The second is that, in order to perform an efficient left join, a functional index is required; there are a few considerations about this subject, which I’ll leave to a separate article.

Additionally, note that float INTERVALs are rounded (but it’s irrelevant in this context).

Now we can query!

WITH RECURSIVE dates_range (d) AS
(
  SELECT CURDATE() - INTERVAL 124 DAY
  UNION ALL
  SELECT d + INTERVAL 1 DAY FROM dates_range WHERE d + INTERVAL 1 day <= CURDATE()
)
SELECT YEAR(d) `sales_year`, MONTH(d) `sales_month`, SUM(total) `month_total_sales`
FROM
  dates_range
  LEFT JOIN line_items ON d = sold_on_date
GROUP BY sales_year, sales_month
ORDER BY sales_year, sales_month;

-- +------------+-------------+-------------------+
-- | sales_year | sales_month | month_total_sales |
-- +------------+-------------+-------------------+
-- |       2019 |          11 |          27895.00 |
-- |       2019 |          12 |         331700.00 |
-- |       2020 |           1 |         335775.00 |
-- |       2020 |           2 |         306289.00 |
-- |       2020 |           3 |              NULL |
-- +------------+-------------+-------------------+

Excellent. The current month is displaying, as intended, even if it has no sales.

Let’s check the optimizer plan (note that I’ve removed the ORDER BY clause for simplicity):

EXPLAIN FORMAT=TREE
WITH RECURSIVE dates_range (d) AS
(
  SELECT CURDATE() - INTERVAL 124 DAY
  UNION ALL
  SELECT d + INTERVAL 1 DAY FROM dates_range WHERE d + INTERVAL 1 day <= CURDATE()
)
SELECT YEAR(d) `sales_year`, MONTH(d) `sales_month`, SUM(total) `month_total_sales`
FROM
  dates_range
  LEFT JOIN line_items ON d = sold_on_date
GROUP BY sales_year, sales_month\G

-- *************************** 1. row ***************************
-- EXPLAIN: -> Table scan on <temporary>
--     -> Aggregate using temporary table
--         -> Nested loop left join
--             -> Table scan on dates_range
--                 -> Materialize recursive CTE dates_range
--                     -> Rows fetched before execution
--                     -> Repeat until convergence
--                         -> Filter: ((dates_range.d + interval 1 day) <= <cache>(curdate()))  (cost=2.73 rows=2)
--                             -> Scan new records on dates_range  (cost=2.73 rows=2)
--             -> Index lookup on line_items using sold_on_date (sold_on_date=dates_range.d)  (cost=0.28 rows=1)

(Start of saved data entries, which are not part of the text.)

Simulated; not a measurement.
{"property": "migration barrier, by several methods", "host": "Y3Al5O12", "host_structure": "garnet", "defect": "interstitial Cu", "charge": 1, "unpaired_electrons": 0, "definition": "The highest point of the lowest path that was found on which the guest can travel without end in at least one direction, counted from the defect's lowest form (a form is a relaxed local minimum), at a fixed charge and spin. As for diffusion in equilibrium, the path needn't pass through that form, though a guest that starts there has to get out of it first. The guest may take a host atom's site while that atom stays beside it (within 3.3 Å for the lowest form, unless the path has a lower one, and about 4.7 Å on the way, or 0.3 Å more in the larger cell). It leaves out the energy to form the defect, and any trapping at others. That path is r²SCAN's, for travel in all three dimensions. A rough first look in r²SCAN tried the charges +2, +1 and 0. This one was taken as the lowest of those over part of the gap. It needn't be the stable one at a given Fermi level.", "in_every_method": "The structures are r²SCAN's, in fixed supercells on the host's r²SCAN lattice, and the other methods' values are at those. A method shares the doubts of those that it builds on. There is no zero-point, thermal or spin–orbit term, and the two functionals have no added dispersion term. The values are for supercells with no spin polarisation, and a state with opposite moments on two parts of the defect can be lower. A charged cell has a uniform background, and no correction, which would nearly cancel in a barrier.", "check_against_measurements": "The only measured barriers of interstitials in oxides were of H, Li and He in TiO₂, SnO₂ and In₂O₃. The methods agreed far better with each other than with those. The search can miss a lower form or path, which no later method would mend, and a measured barrier can include trapping or be along a harder direction.", "methods": [{"method": "r²SCAN", "program": "dft", "how": "Plane-wave PAW DFT, on the host's r²SCAN lattice, with the supercell fixed and all atoms free. Forms were relaxed from many starts and joined by climbing-image elastic bands, in r²SCAN at 420 eV, in 80 sites with one mean-value k-point. The search then went on from its low forms and hops in 320 sites with the Γ point. In all it took 101 relaxations and 56 bands in r²SCAN. r²SCAN's barrier is from single points on the deciding structures, at 520 eV with one mean-value k-point. Those runs were made earlier, and aren't among the times below.", "known_error": "It missed 5 measured barriers in oxides by 0.42 eV on average (at worst 1.16 too low).", "barrier_eV": 0.41}, {"method": "HSE06", "program": "dft", "how": "r²SCAN's value, plus the change from r²SCAN to HSE06 in self-consistent single points, in 80 sites at 520 eV with one mean-value k-point.", "known_error": "It missed 5 measured barriers in oxides by 0.44 eV on average (at worst 1.17 too low).", "barrier_eV": 0.4}, {"method": "RPA+ on r²SCAN's orbitals", "program": "dft", "how": "r²SCAN's value, plus the change from r²SCAN to exact exchange with random-phase correlation and a local short-range correction, evaluated once on r²SCAN's orbitals. That is for the whole cell of 80 sites at 500 eV, without the cores' correlation, at the one k-point (½, ½, 0).", "known_error": "It missed 5 measured barriers in oxides by 0.47 eV on average (at worst 1.16 too low). Another k-point moved its change by up to 0.24 eV in a test with a small gap, and by 0.03 or less in four others.", "barrier_eV": 0.47, "each_run_with_its_scf": ["8.5 minutes on 32 vCPUs, with 16 GiB", "8.9 minutes on 32 vCPUs, with 16 GiB"]}, {"method": "RPA+ on HSE06's orbitals", "program": "dft", "how": "HSE06's value, plus the change from HSE06 to exact exchange with random-phase correlation and a local short-range correction, evaluated once on HSE06's orbitals. That is for the whole cell of 80 sites at 500 eV, without the cores' correlation, at the one k-point (½, ½, 0).", "known_error": "It missed 5 measured barriers in oxides by 0.47 eV on average (at worst 1.16 too low). Other k-points moved its change by up to 0.05 eV in five hops in Si and Ge.", "barrier_eV": 0.46, "each_run_with_its_scf": ["11.9 minutes on 32 vCPUs, with 25 GiB", "13.9 minutes on 32 vCPUs, with 25 GiB"]}, {"method": "CCSD(T) embedded in RPA+", "program": "dft", "how": "The value in RPA+ on HSE06's orbitals, plus the change when coupled cluster with singles, doubles and perturbative triples replaces it for 50 electrons on and around 1 Cu, 3 O, 2 Al and 1 Y, in the same cell and at the same k-point. It keeps about 8 to 11 virtual natural orbitals for each occupied one, with an MP2 correction for more. The rest of the crystal stays in RPA+.", "known_error": "It missed 5 measured barriers in oxides by 0.46 eV on average (at worst 1.13 too low). A larger region or more virtual orbitals moved it by up to 0.03 eV in five simple closed-shell hops.", "barrier_eV": 0.47, "each_run_with_its_scf_and_rpa": ["26.4 minutes on 32 vCPUs, with 27 GiB", "25.2 minutes on 32 vCPUs, with 28 GiB"]}], "warnings_in_those_runs": {"correlation_precision": "With these settings, the correlated method runs partly below double precision."}, "structures": {"about": "r²SCAN's places in the smaller cell, in Å, of the atoms near the change, at the minimum and then at the saddle, where like atoms are paired by nearness. The saddle needn't lie beside the minimum, so the arrows needn't show a single hop, and an atom's periodic image may be nearer to the guest than the place that is shown. A star marks CCSD(T)'s region.", "unit_cell_ang": [[12.009, 0.0, 0.0], [0.0, 12.009, 0.0], [0.0, 0.0, 12.009]], "supercell_ang": [[-6.005, 6.005, 6.005], [6.005, -6.005, 6.005], [6.005, 6.005, -6.005]], "atoms": ["Cu* 0.00 0.00 0.00 → 0.56 -0.03 1.25", "O* -0.36 1.12 1.32 → -0.76 1.09 0.73", "O* 0.35 -1.32 -1.13 → 0.31 -1.04 -1.03", "Al* -1.66 -0.08 1.74 → -1.85 -0.08 1.53", "O* 2.11 -0.40 1.16 → 2.30 -0.64 1.18", "Al* 1.52 1.51 1.62 → 1.76 1.84 1.69", "Y* -1.54 2.98 1.56 → -1.62 2.98 1.52", "O 1.18 0.82 3.37 → 1.20 0.97 3.27", "Y -0.01 1.80 -1.80 → -0.03 1.49 -1.47", "O -0.92 -1.23 2.82 → -0.98 -1.13 2.70", "Al 1.65 -1.75 0.07 → 1.57 -1.78 0.00", "O -2.12 -1.16 0.39 → -2.23 -1.27 0.32", "O 0.92 3.27 1.92 → 0.87 3.35 1.91", "O -1.85 2.68 -0.83 → -1.93 2.72 -0.89", "O -2.81 1.12 2.22 → -2.86 1.12 2.24", "Al -1.53 -1.62 -1.51 → -1.52 -1.58 -1.45", "O 1.76 2.04 -0.26 → 1.88 2.05 -0.15", "O -1.77 0.26 -2.05 → -1.85 0.22 -2.03", "Y 1.49 -1.57 3.07 → 1.67 -1.75 3.09", "O 0.91 -2.82 1.23 → 0.87 -2.86 1.19", "O -1.10 2.65 3.92 → -1.11 2.66 3.89", "Al -2.97 1.43 -1.42 → -2.99 1.42 -1.42", "Al 0.01 1.44 4.54 → 0.01 1.46 4.51"]}, "run_times": ["r²SCAN single point, in the DFT code, 2 runs (81 atoms): 9 s each on 16 vCPUs (AMD EPYC).", "HSE06 single point, in the DFT code, 2 runs (81 atoms): 32 s each on 16 vCPUs (AMD EPYC).", "RPA+ single point on r²SCAN's orbitals, in the DFT code, 2 runs (81 atoms): 514 to 535 s each on 32 vCPUs (AMD EPYC).", "RPA+ single point on HSE06's orbitals, in the DFT code, 2 runs (81 atoms): 719 to 840 s each on 32 vCPUs (AMD EPYC).", "CCSD(T) within RPA+ single point on HSE06's orbitals, in the DFT code, 2 runs (81 atoms): 1,512 to 1,588 s each on 32 vCPUs (AMD EPYC)."]}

reaction MoOCl₄ → MoOCl₃* + Cl* wasn't searched here."], "whole_molecule": {"held_by": "hydrogen bonding of its O to the face's H", "shortest_distances_Å": {"its O to the face's H": 2.26}, "height_of_its_Mo_above_the_undisturbed_layer's_highest_heavy_atom_Å": 1.1, "bader_charge_of_the_bound_molecule_e": -0.4, "binding_energy_eV": {"r²SCAN+rVV10": -0.74, "rev-vdW-DF2": -0.67, "optB88-vdW": -0.91, "HSE06-D3(BJ)": -0.72, "spread": "0.24 eV (32%)"}, "vibrations": "estimated", "desorption": {"log10_prefactor_per_second_at_400_C": 16.6, "log10_rate_constant_per_second": {"r²SCAN+rVV10": [10.8, 12.1, 12.9], "rev-vdW-DF2": [11.4, 12.6, "at once"], "optB88-vdW": [9.1, 10.8, 11.9], "HSE06-D3(BJ)": [11.0, 12.3, 13.0], "spread": [2.3, 1.8, null]}}}, "fastest_reaction_by_r²SCAN+rVV10_at_400_C": {"equation": "O–H* + MoOCl₄ → O–MoOCl₃* + HCl", "doubts": ["Some of these results are doubtful; see the notes after them."], "sort": "exchange of its Cl with the face's O–H", "lengths_at_its_top_Å": {"O–H, parting": 1.28, "H–Cl, forming": 1.48, "Mo–O, forming": 1.93}, "barrier_eV": "Its top lies below the bound state that is given.", "top_eV": {"r²SCAN+rVV10": -0.79, "rev-vdW-DF2": -0.44, "optB88-vdW": -0.77, "HSE06-D3(BJ)": -0.96, "spread": "0.52 eV (66%)"}, "reaction_energy_with_the_by_product_in_the_gas_eV": {"r²SCAN+rVV10": -0.34, "rev-vdW-DF2": -0.21, "optB88-vdW": -0.43, "HSE06-D3(BJ)": -0.64, "spread": "0.43 eV (126%)"}, "vibrations": "from the clean face and estimated", "notes_on_the_results": {"doubts": ["A constrained structure stands in for its transition state, so its rate is rough.", "Its top is a structure with its bonds held at the far end of the learned potential's path, which was still rising there.", "Its energy goes on rising from that structure to the products apart, so that isn't its highest energy, though it can be its highest free energy.", "In the learned potential its products didn't keep the equation's bonds while they lay together on the surface, so only their energy apart is given.", "Other bonds changed too, or an inhibitor was pushed up, and the energies include that."]}}, "log10_rate_of_the_fastest_reaction_per_site_per_second": {"r²SCAN+rVV10": [4.1, 4.0, 3.7], "rev-vdW-DF2": [3.4, 2.6, 2.1], "optB88-vdW": [4.2, 4.0, 3.8], "HSE06-D3(BJ)": [4.2, 4.1, 4.0], "spread": [0.8, 1.5, 1.9]}, "other_reactions": [{"equation": "O–[C₄H₁₂NSi]* + MoOCl₄ → O–MoCl₄(O[C₄H₁₂NSi])*, where the inhibitor's group is in square brackets", "doubts": ["Some of these results are doubtful; see the notes after them."], "r²SCAN+rVV10": {"top_eV": 0.76, "reaction_energy_eV": -0.81}, "notes_on_the_results": {"doubts": ["Its top is a constrained structure, and no saddle.", "At 400 °C its product mostly falls back.", "Its top is a structure with its reacting bonds held near the proposed lengths, since DFT's own scan from there met no smooth crest (a tenth of such scans rose by over 0.2 eV and then fell)."]}}]}}, "precursor_on_a_layer_with_one_molecule_missing": {"TiN(100)": {"note": "These take the layer as given, though r²SCAN+rVV10 doesn't show it to stay at 400 or 550 °C.", "cell": "1.78 nm², with 187 atoms in the slab and its layer, 2×2 k-points and a cutoff of 540 eV", "whole_molecule": {"held_by": "bonding of its O to the face's Ti, bonding of its Cl to the face's Ti and bonding of its Mo to the face's N", "shortest_distances_Å": {"its Cl to the face's Ti": 2.43, "its O to the face's Ti": 1.77}, "height_of_its_Mo_above_the_undisturbed_layer's_highest_heavy_atom_Å": -0.7, "bader_charge_of_the_bound_molecule_e": -1.89, "binding_energy_eV": {"r²SCAN+rVV10": -6.59, "rev-vdW-DF2": -5.45, "optB88-vdW": -5.78, "spread": "1.14 eV (17%)"}, "vibrations": "estimated", "desorption": {"log10_prefactor_per_second_at_400_C": 18.9, "log10_rate_constant_per_second": {"r²SCAN+rVV10": [-43.9, -29.9, -21.0], "rev-vdW-DF2": [-32.9, -21.3, -14.0], "optB88-vdW": [-36.0, -23.8, -16.0], "spread": [11.0, 8.6, 7.0]}}}, "reactions": "No further reaction was searched, since in the learned potential the precursor reacts freely with the face itself. The products of scission of its Mo–Cl bond didn't keep their bonds as DFT relaxed them."}, "Al₂O₃": {"note": "These take the layer as given, though r²SCAN+rVV10 doesn't show it to stay at 250 or 400 or 550 °C.", "cell": "1.11 nm², with 128 atoms in the slab and its layer, 1×1 k-points and a cutoff of 540 eV", "not_searched": ["The clean face's reaction MoOCl₄ → MoOCl₃* + Cl* wasn't searched here."], "whole_molecule": {"held_by": "bonding of its O to the face's Al and hydrogen bonding of its Cl to the face's H", "shortest_distances_Å": {"its Cl to the face's H": 2.28, "its O to the face's Al": 2.0}, "height_of_its_Mo_above_the_undisturbed_layer's_highest_heavy_atom_Å": -0.6, "bader_charge_of_the_bound_molecule_e": -0.78, "binding_energy_eV": {"r²SCAN+rVV10": -1.06, "rev-vdW-DF2": -0.76, "optB88-vdW": -1.03, "HSE06-D3(BJ)": -1.31, "spread": "0.55 eV (52%)"}, "vibrations": "estimated", "desorption": {"log10_prefactor_per_second_at_400_C": 17.6, "log10_rate_constant_per_second": {"r²SCAN+rVV10": [7.7, 9.9, 11.3], "rev-vdW-DF2": [10.5, 12.1, 13.1], "optB88-vdW": [7.9, 10.1, 11.4], "HSE06-D3(BJ)": [5.2, 8.0, 9.7], "spread": [5.3, 4.1, 3.4]}}}, "fastest_reaction_by_r²SCAN+rVV10_at_400_C": {"equation": "O–H* + MoOCl₄ → O–MoOCl₃* + HCl", "doubts": ["Some of these results are doubtful; see the notes after them."], "sort": "exchange of its Cl with the face's O–H", "lengths_at_its_top_Å": {"O–H, parting": 1.21, "H–Cl, forming": 1.55, "Mo–O, forming": 1.93}, "barrier_eV": {"r²SCAN+rVV10": 0.1, "rev-vdW-DF2": 0.0, "optB88-vdW": 0.05, "HSE06-D3(BJ)": 0.29, "spread": "0.29 eV (290%)"}, "top_eV": {"r²SCAN+rVV10": -0.95, "rev-vdW-DF2": -0.76, "optB88-vdW": -0.98, "HSE06-D3(BJ)": -1.03, "spread": "0.27 eV (28%)"}, "reaction_energy_with_the_by_product_in_the_gas_eV": {"r²SCAN+rVV10": -1.29, "rev-vdW-DF2": -1.14, "optB88-vdW": -1.35, "HSE06-D3(BJ)": -1.57, "spread": "0.43 eV (33%)"}, "desorption_barrier_of_the_by_product_eV": {"r²SCAN+rVV10": 0.51, "rev-vdW-DF2": 0.47, "optB88-vdW": 0.51, "HSE06-D3(BJ)": 0.36, "spread": "0.15 eV (29%)"}, "vibrations": "calculated and from the clean face and estimated", "log10_prefactor_per_second_at_400_C": 13.2, "notes_on_the_results": {"doubts": ["Other bonds changed too, or an inhibitor was pushed up, and the energies include that."]}}, "log10_rate_of_the_fastest_reaction_per_site_per_second": {"r²SCAN+rVV10": [4.2, 4.1, 4.0], "rev-vdW-DF2": [4.2, 4.1, 3.8], "optB88-vdW": [4.2, 4.1, 4.0], "HSE06-D3(BJ)": [4.2, 4.1, 4.1], "spread": [0.0, 0.0, 0.3]}, "other_reactions": [{"equation": "O–[C₄H₁₂NSi]* + MoOCl₄ → O–MoOCl₃* + [C₄H₁₂NSi]Cl, where the inhibitor's group is in square brackets", "doubts": ["Some of these results are doubtful; see the notes after them."], "r²SCAN+rVV10": {"top_eV": -0.65, "reaction_energy_with_the_by_product_in_the_gas_eV": -0.24}, "notes_on_the_results": {"doubts": ["Its saddle wasn't followed down to the reactants and the products.", "Other bonds changed too, or an inhibitor was pushed up, and the energies include that."]}}]}}, "comparison": {"about": "These are calculated steps on ideal slabs, and no forecast of whether or where a film grows, even where the methods agree. A rule that we built on such steps called 22 of 50 published cases of selective deposition rightly (44%), where always saying “no selectivity” gets 25. What follows comes from the same states as the rates above. The precursor's uptake is how often an empty site gains it for at least a second. Where the bound molecule stays that long, every collision is assumed to count, less any that a calculated saddle before that state turns back. Otherwise it's the collisions times the chance of its likeliest reaction that leaves its central atom there. It has a range where a product can fall back or carry that atom off, or where the whole molecule, if it ignored its neighbours, would fill most sites but leaves within a second, as the further step that uses that state up takes a second or no time. By our own criterion the inhibitor stays where a lone molecule takes the layer's form within 100 s at 100 Pa, and then can't return to the gas within a second. A form that loses an H to a metal, or an acidic one to a bare metallic nitride's N or a metal's adsorbed O (whose hop to the metal is assumed), stays instead unless it's over 0.2 eV uphill in free energy, with that H adsorbed or gone as H₂ at 0.1 Pa, and always where we lack the H's energy. The layer is then taken to be complete, unless heat removes one of its molecules, or takes one over the top of a scission on a metal, within a second, which may only thin it, and the precursor then has no rate. Where no form stays the surface is taken to be clean, and where only another form does, whose layer wasn't calculated, the precursor has no rate. A layer is full by our own cut-off on what a further molecule gains, and a missing molecule's site is as it was before the inhibitor came. Further bonds, cross-links and reactions of a molecule's leftover ligands are left out, and only a few sorts of loss were searched.", "the_inhibitor's_fate": {"TiN(100)": {"note": "These leave out its decomposition, which has no calculated rate.", "r²SCAN+rVV10": ["stays unless it decomposes", "doesn't stay", "doesn't stay"], "rev-vdW-DF2": ["doesn't stay", "doesn't stay", "doesn't stay"], "optB88-vdW": ["stays unless it decomposes", "doesn't stay", "doesn't stay"]}, "Al₂O₃": {"r²SCAN+rVV10": ["thins or decomposes", "thins or decomposes", "thins or decomposes"], "rev-vdW-DF2": ["thins or decomposes", "thins or decomposes", "thins or decomposes"], "optB88-vdW": ["thins or decomposes", "thins or decomposes", "thins or decomposes"], "HSE06-D3(BJ)": ["thins or decomposes", "thins or decomposes", "thins or decomposes"], "ωB97M-V": ["thins or decomposes", "thins or decomposes", "thins or decomposes"]}}, "log10_of_the_precursor's_uptake_on_TiN(100)_over_that_on_Al₂O₃": {"without the inhibitor": {"r²SCAN+rVV10": [0.0, 0.0, 0.0], "rev-vdW-DF2": [0.0, 0.0, 0.0], "optB88-vdW": [0.0, 0.0, 0.0], "spread": [0.0, 0.0, 0.0]}}, "at_400_C": {"the inhibitor": "By r²SCAN+rVV10, on TiN(100) the inhibitor doesn't stay, and on Al₂O₃ it thins or decomposes. On Al₂O₃ heat removes a better-held molecule of the layer in about 10^-7 s (C₄H₁₂NOSi* + H* → C₄H₁₃NOSi, +1.8 eV). What that leaves can differ from the calculated gap.", "without the inhibitor": "By r²SCAN+rVV10, on TiN(100) the precursor binds by 6.1 eV and stays, and is assumed to be taken up at every collision, which is an upper limit, as any barrier on its way in is left out. On TiN(100) its bound state already has a bond far longer than in the gas, and so is partly reacted. On Al₂O₃ the precursor is taken up by reacting (O–H* + MoOCl₄ → O–MoOCl₃* + HCl), at about 10^4 s⁻¹. Its calculated uptake is within tenfold on the two by all 3 methods. It's over 1 s⁻¹ on both by all 3 methods."}}, "run_times": {"about": "Measured hours of all the calculations that this pair draws on, most of which other records share. A card is a GPU.", "programs": ["dft", "dft", "PET-MAD-S 1.6.0", "simple-dftd3 1.7"], "r²SCAN+rVV10": {"core_hours": 1328.53}, "rev-vdW-DF2": {"core_hours": 91.17}, "optB88-vdW": {"core_hours": 100.03}, "HSE06-D3(BJ)": {"core_hours": 23.82, "card_hours": 0.18}, "ωB97M-V": {"core_hours": 0.52, "card_hours": 0.24}, "searches, and other runs": {"core_hours": 674.63, "card_hours": 0.28}}}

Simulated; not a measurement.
{"formula": "EuScAs", "space_group": "I4/mmm", "property": "magnetic ground state among collinear orders", "method": {"name": "r²SCAN", "program": "dft", "known_error": "On compounds whose moments are Eu's in our tests, it told rightly whether a magnet has a net moment or is an antiferromagnet in 40 of 65, gave a net moment to 25 of the 51 antiferromagnets, and gave moments to all 6 that have no magnetic order. Its competing phases and elements may have used any of our builds. Put on one zero, their energies agreed within 0.13 meV per atom in nine of ten, but about one magnetic run in fifty ended in another state."}, "notes": ["The moments are spins alone, and a site's is that within a sphere whose radius is about 0.4 of its atom's shortest bond.", "The polarisation is averaged over about 0.1 eV.", "r²SCAN can make the volume of a compound of divalent Eu 5% too small.", "r²SCAN can give a metal moments that are too large, or that the real one lacks, and can choose the wrong order."], "caution": "Some of these results are doubtful; see the notes after them.", "values": {"magnetic_order": "ferromagnetic", "kind_of_order_is_decided_in_this_method": true, "net_moment_μB_per_formula_unit": 8.1, "magnetisation_T": 1.28, "site_moments_μB": {"Eu": 6.97, "Sc": 0.43, "As": -0.1}, "spin_polarisation_at_fermi_level_percent": 76, "list_of_orders": [{"order": "parallel spins", "energy_meV_per_magnetic_atom": 0}, {"order": "spins opposed in none of the other Sc–Sc pairs at 4.32 Å, none of the Eu–Eu pairs at 3.80 Å, all at 5.65 Å and half of the Eu–Sc pairs at 3.55 Å", "energy_meV_per_magnetic_atom": 38}, {"order": "spins opposed in none of the Eu–Eu pairs at 3.80 Å and all at 5.65 Å (no moment on Sc)", "energy_meV_per_magnetic_atom": 76}]}, "structure": {"cell": {"a": 4.316, "c": 15.817}, "sites": [["Eu", "4e", 0, 0, 0.1785], ["Sc", "4c", 0, 0.5, 0], ["As", "4e", 0, 0, 0.3801]], "relaxed_in": "r²SCAN", "starting_structure": "a guess, made by putting other elements into another crystal's structure, and relaxing or resizing it with learned potentials"}, "ground_state": {"method": "r²SCAN", "program": "dft", "energy_above_hull_meV_per_atom": 0}, "notes_on_the_results": {"notes": ["By their coarse meshes of k-points, the list's energies can be several meV off.", "This is the lowest state found from 13 collinear starts. The list's distances and energies, per Eu, are from rougher runs with fewer k-points, on the structure relaxed from parallel spins. With the two compared states relaxed and with the full k-points, the best other state lies 33 meV per Eu higher. The list leaves out further states, from +108 up.", "r²SCAN puts europium's filled 4f states too high, which often closes a gap, and then makes its magnetic order and spin polarisation unreliable. In that functional the crystal's electrons nearly fill whole bands, so the real one may well be a semiconductor."]}}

The plan has a few interesting points, but they are left to the reader, since they are out of the scope of this article.

Conclusion

MySQL 8.0 brought many, very interesting, features. Although sequences/generator are still not fully supported, we can use the (very flexible) CTEs to cover a part of the use cases.

Happy querying with MySQL 8.0!

Footnotes

¹: Please note that real-world schemas are generally designed differently, and this example has been written with simplicity in mind instead. ²: Remember that RAND() is not a cryptographically secure function.